Some industry voices argue that practical forms of AGI are already influencing engineering productivity. Whether or not that claim holds philosophically, one thing is clear: AI agents are now embedded in real product workflows.
The question is how to harness them responsibly.
What This Meetup Is Actually About
This is not a motivational AI talk. It is structured around practical implementation.
1) Agentic Coding in Practice
The session will break down what “agentic coding” means beyond buzzwords.
Attendees will explore:
- How coding agents handle multi-step tasks
- Where agents fit best in a development lifecycle
- Where human oversight is non-negotiable
The focus is on repeatable workflows — not one-off prompts.
2) Context Engineering
One of the biggest reasons AI outputs fail is missing context.
The meetup will examine:
- How to provide structured codebase context
- How standards like Model Context Protocol (MCP) improve tool access
- What information models actually require
- How to reduce back-and-forth iterations
For engineers frustrated by technically correct but project-wrong outputs, this is a critical layer.
3) Spec-Driven Development (With AI in the Loop)
Speed without clarity increases rework.
This segment explores:
- Writing stronger implementation specs
- Using constraints to guide AI output
- Maintaining engineering discipline while accelerating delivery
- Improving reviewability and maintainability
The emphasis is on production-grade systems — not prototypes.

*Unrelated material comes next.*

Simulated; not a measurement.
{"material": "amorphous SiO₂/largely crystalline HfO₂ with an oxide layer of 75% Rb and 25% Ge", "family": "dipole layers between amorphous silica and largely crystalline hafnia", "design": {"dopant": "Rb", "codopant": "Ge", "share": 25}, "added_cations_1e14_per_cm2": {"Ge": 1.81, "Rb": 5.44}, "method": "Learned potentials made this structure. NEP89 quenched the two films, and PET-MAD relaxed them, and then, with every mass set to 25 u, melted the middle of the stack at 5000 K, held it at 3200 K for 4.5 ps, cooled it to 1400 K in 9 ps and then to 100 K, and relaxed it. r²SCAN at 500 eV (PAW, Γ point, dipole correction) then relaxed it for up to 12 steps, towards 0.12 eV/Å. Atoms tagged 0 stayed where the potentials put them, and those tagged 2 moved as one body. The undoped stacks' and crystalline oxides' values were calculated beforehand in the DFT code, with the same PAW files. A threshold shift is the vacuum step of a blank, which is the same stack with a layer of HfO₂, less this stack's.", "check_against_measurements": "This method missed its check: for six elements, differences between mean shifts were 0.32 V off, where 0.25 was allowed and predicting no change gives 0.44. That supports a large change's direction, and not its size. The other quantities are unchecked. No measured shift was compared for Ge. No measured shift was compared for Rb.", "limits": "There is no silicon channel, gate metal or fixed charge, and the layer was put at the interface by hand. The potentials have no explicit long-range electrostatics. PET-MAD's energies favour large dipoles more than r²SCAN's do, so it probably exaggerates differences between layers. The slab's free faces can set its gap. The melt's height is fixed by an assumed volume for each oxide, which the added thickness mostly repeats.", "note": "This is one small glass. Its step scatters from glass to glass by 0.6 to 1.2 V, depending on the layer, so only the mean of many is a prediction. A state's shares are as the DFT code divides it among the atoms, and another division would give other shares.", "zero_of_the_shifts": "The blank only adds HfO₂ to HfO₂, which should shift nothing, yet its vacuum step lies 0.26 ± 0.05 V from that of the stack with no layer, for an unknown cause. So the zero of these shifts is unsure by about that much, and those from the blank were mostly more negative than the measured ones.", "threshold_shift_of_all_cells_V": {"mean": -1.638, "standard_error": 0.102, "cells": 123, "mean_from_the_stack_with_no_layer": -1.373}, "r2SCAN": {"vacuum_step_hafnia_less_silica_eV": 0.436, "slab_gap_eV": 3.259, "highest_filled_state_shares": {"Si": 0.0, "O": 0.95, "Hf": 0.05, "Rb": 0.0, "Ge": 0.0}, "lowest_empty_state_shares": {"Si": 0.11, "O": 0.6, "Hf": 0.03, "Rb": 0.09, "Ge": 0.16}, "threshold_shift_V": -1.98, "largest_force_left_eV_per_angstrom": 0.065, "dopants": {"Ge": {"effective_coordination_number": 3.89, "oxygen_bond_angstrom": 1.753, "share_of_its_oxygens_on_Si": 0.5, "share_of_its_oxygens_on_Hf": 0.38}, "Rb": {"effective_coordination_number": 4.93, "oxygen_bond_angstrom": 2.932, "share_of_its_oxygens_on_Si": 0.25, "share_of_its_oxygens_on_Hf": 0.75}}, "Si_O_Si_bridges": 45, "oxygens_on_one_Si": 6, "O_O_bonds": 0}, "structure_from_the_learned_potentials": {"cell_angstrom": [10.5, 10.5, 29.0], "elements": "Si O Si Si Si O O O O Si O O Si O O O O O Si O O Si O O Si Si O Si O Si O O O O Si O O Si O Si O O O Si Si O Si Si Si O Si O O O Si O O O O O O O O Si O O O O O Si O O Hf O Hf O O O O O O Hf O O O Hf Hf O Hf O O Hf Hf Hf O O Hf O Hf O O Hf Hf Hf O Hf O O O Hf O O Hf Hf Hf O O O O O O Hf O O Hf O O O O O O O O O O Hf O O Hf Hf O O O O Rb O Ge O O O O Rb Rb Rb Rb Rb Ge O O", "tags": "000010011100010000011100110110011101101110000110110000111001101111001000221212122212212122222111211121122122221122122121122111222221111112111111111111111111111", "positions_angstrom": [[8.664, 9.329, 6.07], [10.185, 8.838, 6.009], [7.684, 6.596, 5.923], [7.259, 2.282, 8.349], [7.966, 8.652, 11.487], [2.057, 10.131, 5.991], [5.978, 1.662, 7.556], [2.694, 5.319, 10.969], [4.508, 6.781, 12.127], [2.859, 2.379, 8.912], [9.453, 3.037, 5.077], [3.985, 9.291, 7.467], [4.941, 5.082, 6.097], [9.925, 10.179, 9.42], [10.035, 4.465, 7.326], [1.264, 8.725, 8.055], [8.048, 9.364, 7.59], [1.68, 3.224, 8.123], [7.469, 8.053, 8.39], [2.484, 10.065, 14.792], [3.728, 7.33, 9.564], [3.251, 0.09, 10.631], [6.226, 5.941, 5.58], [8.746, 0.332, 5.46], [5.32, 4.358, 8.963], [4.002, 6.211, 10.714], [8.416, 2.32, 7.234], [9.012, 0.65, 10.367], [4.191, 3.244, 9.031], [5.539, 1.998, 6.01], [4.389, 0.881, 5.739], [0.384, 7.859, 10.356], [1.462, 8.343, 12.825], [7.816, 1.414, 9.576], [3.386, 0.126, 6.781], [2.909, 1.676, 10.398], [0.442, 4.935, 9.752], [2.026, 5.938, 5.944], [8.154, 10.254, 11.425], [5.495, 7.542, 13.161], [6.802, 3.719, 8.942], [6.88, 1.986, 5.087], [7.811, 8.13, 5.322], [4.512, 8.522, 8.768], [0.859, 4.606, 8.24], [0.965, 3.564, 11.977], [10.29, 2.506, 12.506], [1.22, 8.806, 6.434], [1.126, 4.949, 11.225], [5.251, 5.258, 10.293], [9.922, 4.499, 5.697], [8.8, 5.603, 5.301], [1.813, 5.718, 7.545], [5.887, 7.891, 8.249], [0.268, 7.625, 11.957], [8.986, 3.096, 13.147], [6.606, 8.375, 12.317], [4.932, 5.23, 7.7], [3.539, 5.602, 5.478], [1.884, 9.858, 10.286], [9.985, 1.652, 11.117], [0.9, 5.006, 5.18], [4.485, 9.783, 9.886], [0.7, 9.176, 9.481], [7.859, 8.054, 9.967], [9.26, 8.106, 12.304], [4.967, 3.49, 5.786], [1.839, 7.519, 5.691], [0.437, 6.048, 12.19], [8.409, 1.913, 5.663], [7.998, 6.759, 7.538], [3.024, 1.074, 8.024], [6.196, 5.251, 22.398], [7.308, 3.501, 22.107], [4.566, 10.378, 19.861], [10.029, 10.499, 21.91], [0.588, 3.645, 18.259], [7.638, 1.752, 23.921], [5.852, 3.382, 18.233], [4.829, 1.749, 23.873], [10.028, 3.494, 21.905], [3.532, 10.498, 23.496], [3.501, 6.442, 18.023], [2.06, 10.498, 22.104], [7.309, 0.003, 22.108], [1.762, 1.963, 18.346], [0.944, 1.748, 22.387], [5.906, 5.096, 20.195], [0.946, 8.748, 22.389], [2.387, 8.749, 23.919], [2.387, 1.751, 23.912], [8.784, 3.498, 23.494], [0.946, 5.247, 22.388], [9.766, 3.517, 19.783], [8.785, 8.514, 19.258], [5.749, 0.083, 18.189], [6.197, 8.753, 22.396], [7.079, 8.496, 16.347], [10.084, 7.052, 19.766], [8.312, 0.151, 18.116], [4.78, 0.001, 21.913], [4.556, 6.931, 19.69], [2.023, 5.256, 18.724], [8.783, 0.001, 23.496], [7.64, 5.25, 23.923], [2.408, 1.57, 14.532], [10.081, 1.749, 23.866], [4.83, 5.25, 23.872], [2.058, 6.998, 22.105], [6.193, 1.752, 22.397], [6.232, 6.998, 18.488], [0.638, 6.66, 18.159], [3.532, 6.998, 23.497], [3.53, 3.498, 23.496], [9.907, 10.461, 19.646], [10.027, 6.997, 21.906], [4.83, 8.748, 23.869], [3.576, 8.724, 19.588], [2.387, 5.248, 23.918], [0.642, 0.26, 18.153], [5.888, 1.762, 20.3], [8.786, 6.999, 23.497], [7.64, 8.755, 23.923], [0.673, 1.844, 20.21], [4.491, 3.458, 19.775], [0.679, 5.215, 20.328], [4.779, 6.999, 21.913], [10.082, 5.247, 23.862], [4.779, 3.499, 21.914], [2.059, 3.5, 22.101], [10.082, 8.744, 23.865], [7.285, 5.52, 16.51], [0.587, 8.799, 20.295], [6.083, 8.896, 20.252], [3.135, 3.619, 18.243], [7.045, 8.916, 18.351], [8.671, 1.703, 20.117], [7.308, 7.002, 22.113], [7.212, 1.74, 18.748], [7.107, 5.07, 18.468], [1.983, 1.976, 16.349], [8.358, 3.353, 18.226], [3.388, 5.234, 20.242], [9.117, 7.1, 14.969], [6.415, 3.174, 12.319], [4.395, 8.481, 13.931], [2.89, 9.208, 13.358], [3.465, 10.434, 12.24], [8.715, 5.442, 19.625], [0.676, 1.595, 13.526], [6.213, 6.63, 14.264], [9.824, 4.405, 15.563], [5.742, 0.25, 15.24], [2.207, 8.661, 17.237], [9.834, 9.751, 15.437], [4.515, 4.582, 15.889], [7.538, 6.971, 15.536], [4.097, 2.348, 14.185], [3.393, 1.496, 19.527]]}, "structure_after_r2SCAN": {"cell_angstrom": [10.5, 10.5, 29.0], "elements": "Si O Si Si Si O O O O Si O O Si O O O O O Si O O Si O O Si Si O Si O Si O O O O Si O O Si O Si O O O Si Si O Si Si Si O Si O O O Si O O O O O O O O Si O O O O O Si O O Hf O Hf O O O O O O Hf O O O Hf Hf O Hf O O Hf Hf Hf O O Hf O Hf O O Hf Hf Hf O Hf O O O Hf O O Hf Hf Hf O O O O O O Hf O O Hf O O O O O O O O O O Hf O O Hf Hf O O O O Rb O Ge O O O O Rb Rb Rb Rb Rb Ge O O", "tags": "000010011100010000011100110110011101101110000110110000111001101111001000221212122212212122222111211121122122221122122121122111222221111112111111111111111111111", "positions_angstrom": [[8.664, 9.329, 6.07], [10.185, 8.838, 6.009], [7.684, 6.596, 5.923], [7.259, 2.282, 8.349], [7.932, 8.631, 11.497], [2.057, 10.131, 5.991], [5.978, 1.662, 7.556], [2.684, 5.301, 10.916], [4.434, 6.827, 12.093], [2.863, 2.381, 8.914], [9.453, 3.037, 5.077], [3.985, 9.291, 7.467], [4.941, 5.082, 6.097], [9.95, 10.242, 9.413], [10.035, 4.465, 7.326], [1.264, 8.725, 8.055], [8.048, 9.364, 7.59], [1.68, 3.224, 8.123], [7.469, 8.053, 8.39], [2.394, 10.13, 14.813], [3.705, 7.328, 9.525], [3.254, 0.096, 10.635], [6.226, 5.941, 5.58], [8.746, 0.332, 5.46], [5.325, 4.359, 8.969], [3.975, 6.22, 10.686], [8.416, 2.32, 7.234], [8.987, 0.665, 10.37], [4.2, 3.24, 9.013], [5.539, 1.998, 6.01], [4.389, 0.881, 5.739], [0.336, 7.9, 10.357], [1.39, 8.422, 12.817], [7.78, 1.368, 9.546], [3.386, 0.126, 6.781], [2.902, 1.678, 10.389], [0.421, 4.955, 9.739], [2.026, 5.938, 5.944], [8.184, 10.221, 11.42], [5.404, 7.593, 13.144], [6.81, 3.73, 8.911], [6.88, 1.986, 5.087], [7.811, 8.13, 5.322], [4.512, 8.522, 8.768], [0.859, 4.606, 8.24], [0.947, 3.573, 11.949], [10.2, 2.602, 12.488], [1.22, 8.806, 6.434], [1.115, 4.961, 11.211], [5.243, 5.279, 10.285], [9.922, 4.499, 5.697], [8.8, 5.603, 5.301], [1.813, 5.718, 7.545], [5.887, 7.891, 8.249], [0.231, 7.65, 11.96], [8.94, 3.314, 13.088], [6.547, 8.389, 12.297], [4.932, 5.23, 7.7], [3.539, 5.602, 5.478], [1.9, 9.851, 10.273], [9.888, 1.733, 11.111], [0.9, 5.006, 5.18], [4.486, 9.778, 9.888], [0.694, 9.201, 9.48], [7.844, 8.047, 9.964], [9.195, 8.024, 12.312], [4.967, 3.49, 5.786], [1.839, 7.519, 5.691], [0.478, 6.081, 12.179], [8.409, 1.913, 5.663], [7.998, 6.759, 7.538], [3.024, 1.074, 8.024], [5.735, 5.313, 22.475], [6.846, 3.563, 22.184], [4.125, 10.434, 19.941], [9.568, 10.561, 21.987], [0.153, 3.697, 18.333], [7.177, 1.814, 23.998], [5.417, 3.456, 18.303], [4.368, 1.811, 23.95], [9.567, 3.556, 21.982], [3.07, 10.56, 23.573], [3.079, 6.492, 18.1], [1.598, 10.56, 22.181], [6.848, 0.065, 22.185], [1.323, 2.011, 18.453], [0.483, 1.81, 22.464], [5.468, 5.162, 20.262], [0.485, 8.81, 22.466], [1.926, 8.811, 23.996], [1.925, 1.813, 23.99], [8.322, 3.56, 23.571], [0.484, 5.309, 22.465], [9.325, 3.584, 19.861], [8.348, 8.562, 19.302], [5.311, 0.128, 18.261], [5.735, 8.815, 22.473], [6.701, 8.539, 16.407], [9.651, 7.115, 19.843], [7.873, 0.215, 18.187], [4.319, 0.063, 21.99], [4.125, 6.995, 19.77], [1.592, 5.313, 18.818], [8.322, 0.063, 23.573], [7.179, 5.312, 24.0], [2.131, 1.636, 14.659], [9.62, 1.811, 23.943], [4.369, 5.312, 23.949], [1.597, 7.06, 22.182], [5.732, 1.814, 22.474], [5.791, 7.049, 18.536], [0.217, 6.723, 18.236], [3.071, 7.06, 23.574], [3.068, 3.56, 23.573], [9.465, 10.512, 19.732], [9.565, 7.059, 21.983], [4.368, 8.81, 23.946], [3.136, 8.784, 19.658], [1.926, 5.31, 23.995], [0.203, 0.306, 18.235], [5.434, 1.826, 20.369], [8.324, 7.061, 23.574], [7.178, 8.817, 24.0], [0.223, 1.905, 20.275], [4.061, 3.518, 19.852], [0.229, 5.272, 20.4], [4.317, 7.061, 21.99], [9.62, 5.309, 23.94], [4.317, 3.561, 21.991], [1.598, 3.562, 22.178], [9.62, 8.806, 23.942], [6.956, 5.574, 16.569], [0.132, 8.864, 20.366], [5.64, 8.942, 20.315], [2.694, 3.672, 18.322], [6.602, 8.964, 18.43], [8.221, 1.766, 20.204], [6.847, 7.064, 22.19], [6.782, 1.801, 18.84], [6.68, 5.134, 18.546], [1.55, 1.957, 16.439], [7.926, 3.408, 18.305], [2.948, 5.301, 20.327], [8.853, 7.206, 15.115], [6.323, 3.872, 12.922], [4.313, 8.535, 13.907], [2.81, 9.291, 13.374], [3.446, 10.464, 12.238], [8.278, 5.507, 19.684], [0.488, 1.636, 13.527], [6.077, 6.63, 14.229], [9.578, 4.528, 15.741], [5.39, 0.355, 15.404], [1.804, 8.72, 17.299], [9.429, 9.915, 15.748], [4.103, 4.762, 16.035], [7.261, 7.038, 15.635], [3.783, 2.506, 14.383], [2.951, 1.547, 19.606]]}, "run_times": ["melt and quench of 2 cells with the learned potential PET-MAD, 64 runs (159 atoms): 2,054 to 6,371 s each on 4 vCPUs (AMD EPYC, Intel Xeon).", "r²SCAN relaxation, 125 runs (159 atoms): 105 to 773 s each on 16 vCPUs (AMD EPYC, Intel Xeon).", "HSE06 single point, 4 runs (159 atoms): 440 to 1,208 s each on 16 vCPUs (AMD EPYC, Intel Xeon)."]}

4) Multi-Agent Orchestration
As teams evolve beyond single prompts, coordination becomes complex.
Discussion topics include:
- When to deploy multiple agents
- Splitting work across research, coding, testing, and review agents
- Designing clean context handoffs
- Keeping human approval in control
- Using headless or proactive agents in background workflows
The objective: agents that function as structured teammates, not tools requiring constant babysitting.
Live Demos and Hands-On Participation
Unlike many AI discussions, this meetup includes live demos.

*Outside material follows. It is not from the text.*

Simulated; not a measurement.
{"formula": "Al2TiO5", "space_group": "Cmcm", "property": "Seebeck coefficient against doping and temperature", "of": {"carriers": "holes"}, "method": {"name": "Boltzmann equation at a constant relaxation time, on HSE06's bands with spin–orbit coupling, as our own script fitted them to its levels and r²SCAN's", "program": "The DFT code and BoltzTraP2 26.3.1", "known_error": "In our only tests with gaps over 1 eV in r²SCAN, on three oxides and TiCoSb, whose gaps reach 2.2 eV, it fell short of all 14 measured coefficients, typically by a third."}, "notes": ["BoltzTraP2 interpolated the bands from 87 k-points that symmetry leaves distinct, and misses further points near the edges by about 2 meV.", "Each mass is that of one parabolic band with as many holes and the same conductivity or Seebeck coefficient.", "The values without an axis are for grains of all orientations side by side.", "While one sign of carrier conducts, the coefficient depends on how the relaxation time changes with energy, and not on its length. The second set of values has scattering in proportion to the density of states, which in doped crystals missed measurements by more, nearly always falling short, and sometimes had the wrong sign.", "Doping only moves the Fermi level in the static crystal's bands, which is crude at 10²¹ per cm³. Phonon drag and polarons are left out, and whether the crystal can be so doped or so heated isn't calculated.", "The remaining notes are on the crystal's structure and ground state.", "In a wide-gap oxide of Ti, V, Nb, Ta, Mo or W, the gap in r²SCAN is typically 0 to 15% below the measured edge of absorption, by our tests."], "structure": {"cell": {"a": 3.592, "b": 9.346, "c": 9.67}, "sites": [["Al", "8f", 0, 0.1405, 0.0557], ["Ti", "4c", 0, 0.8159, 0.25], ["O", "4c", 0, 0.2359, 0.25], ["O", "8f", 0, 0.0445, 0.617], ["O", "8f", 0, 0.3125, 0.5665]], "relaxed_in": "r²SCAN", "starting_structure": "a calculated one from the Materials Project"}, "values": {"net_doping_per_cm3": [1e+18, 1e+19, 1e+20, 1e+21], "seebeck_coefficient_microvolt_per_K": {"300 K": [515, 319, 142, 61], "600 K": [624, 427, 239, 115], "900 K": [708, 511, 318, 162]}, "seebeck_coefficient_with_scattering_by_density_of_states_microvolt_per_K": {"300 K": [458, 264, 95, -21], "600 K": [549, 352, 162, 9], "900 K": [612, 414, 220, 49]}, "seebeck_coefficient_by_axis_microvolt_per_K": {"a": {"300 K": [515, 319, 142, 75], "600 K": [632, 435, 250, 139], "900 K": [734, 536, 345, 195]}, "b": {"300 K": [518, 322, 145, 55], "600 K": [624, 427, 238, 111], "900 K": [707, 510, 317, 161]}, "c": {"300 K": [513, 317, 140, 61], "600 K": [622, 424, 237, 111], "900 K": [702, 504, 312, 152]}}, "conductivity_over_relaxation_time_1e18_per_ohm_m_s": {"300 K": [0.026, 0.26, 2.4, 17], "600 K": [0.022, 0.22, 2.1, 15], "900 K": [0.017, 0.17, 1.6, 13]}, "conductivity_over_relaxation_time_by_axis_1e18_per_ohm_m_s": {"a": {"300 K": [0.011, 0.11, 1.0, 7.4], "600 K": [0.0091, 0.091, 0.88, 7.1], "900 K": [0.0075, 0.075, 0.74, 6.3]}, "b": {"300 K": [0.023, 0.23, 2.3, 16], "600 K": [0.02, 0.2, 1.9, 14], "900 K": [0.015, 0.15, 1.5, 12]}, "c": {"300 K": [0.044, 0.43, 4.1, 29], "600 K": [0.036, 0.36, 3.5, 25], "900 K": [0.027, 0.27, 2.6, 20]}}, "fermi_level_below_the_valence_band_top_eV": {"300 K": [-0.09, -0.03, 0.05, 0.23], "600 K": [-0.24, -0.12, 0.01, 0.19], "900 K": [-0.44, -0.26, -0.07, 0.14]}, "conductivity_mass_in_electron_masses": {"300 K": [1.1, 1.1, 1.2, 1.6], "600 K": [1.3, 1.3, 1.3, 1.8], "900 K": [1.7, 1.7, 1.7, 2.2]}, "seebeck_mass_in_electron_masses": {"300 K": [1.2, 1.2, 1.2, 2.1], "600 K": [1.4, 1.4, 1.4, 2.1], "900 K": [1.8, 1.8, 1.8, 2.3]}, "highest_power_factor_over_relaxation_time_1e10_W_per_m_K2_s": {"300 K": 6.5, "600 K": 21, "900 K": 33}, "doping_at_that_power_factor_per_cm3": {"300 K": 1e+21, "600 K": 1e+21, "900 K": 1e+21}, "seebeck_coefficient_at_that_power_factor_microvolt_per_K": {"300 K": 61, "600 K": 115, "900 K": 162}, "with_a_coefficient_of_at_least_100_microvolt_per_K": {"highest_power_factor_over_relaxation_time_1e10_W_per_m_K2_s": {"300 K": 4.9}, "doping_at_that_power_factor_per_cm3": {"300 K": 1e+20}, "seebeck_coefficient_at_that_power_factor_microvolt_per_K": {"300 K": 137}}, "gap_of_these_bands_eV": 4.75}, "ground_state": {"method": "r²SCAN", "program": "dft", "energy_above_hull_meV_per_atom": 22, "magnetic_order": "none"}, "notes_on_the_results": {"notes": ["The bands are r²SCAN's, corrected by a fit to HSE06's own levels at 50 k-points. Near the edges the fit misses a point that is left out of it by about 4 meV, on average.", "The bands have a gap of 4.75 eV, against a gap of 3.47 eV in r²SCAN with spin–orbit coupling.", "Within 0.3 eV of their top, the valence bands have maxima at Γ (one valley).", "The highest power factor is sought among the dopings of 10¹⁷ to 10²¹ per cm³ that give the coefficient the carriers' own sign, and leave the Fermi level within 0.5 eV of the gap. At 300, 600 and 900 K it is still rising at one of those limits. At 300 K its coefficient is under 100 μV/K in size, so the carriers' own conduction of heat would leave a poor thermoelectric."]}, "run_times": {"this_property": ["r²SCAN+SOC single point with band energies, 3 runs (16 atoms, 80 k-points): from 34 s (bands at 60 k-points) to 80 s (bands at 11 k-points) on 16 vCPUs (AMD EPYC), summing to 2.6 min.", "Gaussian-process model of a hybrid's correction to the bands, 3 runs: 1 to 2 s each on 4 vCPUs (Intel Xeon), summing to 4 s.", "HSE06+SOC single point with band energies, 2 runs (16 atoms, 24 k-points, light settings): 7.6 min (bands at 22 k-points) and 9.5 min (bands at 17 k-points) on 16 vCPUs (AMD EPYC).", "BoltzTraP2, band interpolation and Boltzmann transport (16 atoms, 14 bands, 87 irreducible k-points): 6 s on 4 vCPUs (Intel Xeon).", "BoltzTraP2, band interpolation and search for valleys (16 atoms, 14 bands, 87 irreducible k-points): 3 s on 4 vCPUs (Intel Xeon).", "Together these used 5.3 vCPU-hours."]}}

Attendees will also receive free AI credits to actively test workflows during sessions — turning theory into hands-on experimentation.
Practitioner-Led Conversations
The sessions are led by engineers already deploying AI-assisted workflows in real products.
Featured speakers include:
- Tobi Omotayo – Building Local Agents for Automating Knowledge Work
- Kerry Ehiokioya – Senior Frontend Engineer at Helium Health
- Taslim Oseni – Senior Android Engineer at Cowrywise
- Omoyeni Babatunde – Senior iOS Engineer at Fairmoney
- Precious Oaseru – Tech Lead
- Aderinola Odusanya – Senior Frontend Engineer
- Daniel Oniya – Senior Backend Engineer
A panel discussion will also examine the future of knowledge work in what some describe as the “intelligence age.”
Why In-Person Matters
The organizers argue that the most valuable insights won’t just come from presentations.
They will likely emerge from peer conversations around:
- Code review policies for AI-generated pull requests
- Prompt strategies for specific stacks
- Guardrails against hallucinated changes
- Team-wide standards for production usage
For many Lagos-based engineers, those Monday-morning answers are the real value.
Event Details
- Date: March 14
- Time: 10:00 AM
- Venue: The Zone, Gbagada, Lagos
- General Admission: ₦20,000
- Women in Tech: ₦10,000
Registration is via Luma. https://luma.com/r6zo41fu
Why This Story Matters for Lagos
Lagos is rapidly becoming one of Africa’s most active engineering ecosystems. As AI-assisted development tools mature, local teams face the same structural questions as global counterparts — but often without access to deeply contextual, practitioner-led discussions.
Meetups like this suggest a shift: from experimenting with AI tools individually to institutionalizing AI workflows collectively.
And in a market where execution speed increasingly defines competitive advantage, that shift could shape how the next generation of African software products is built.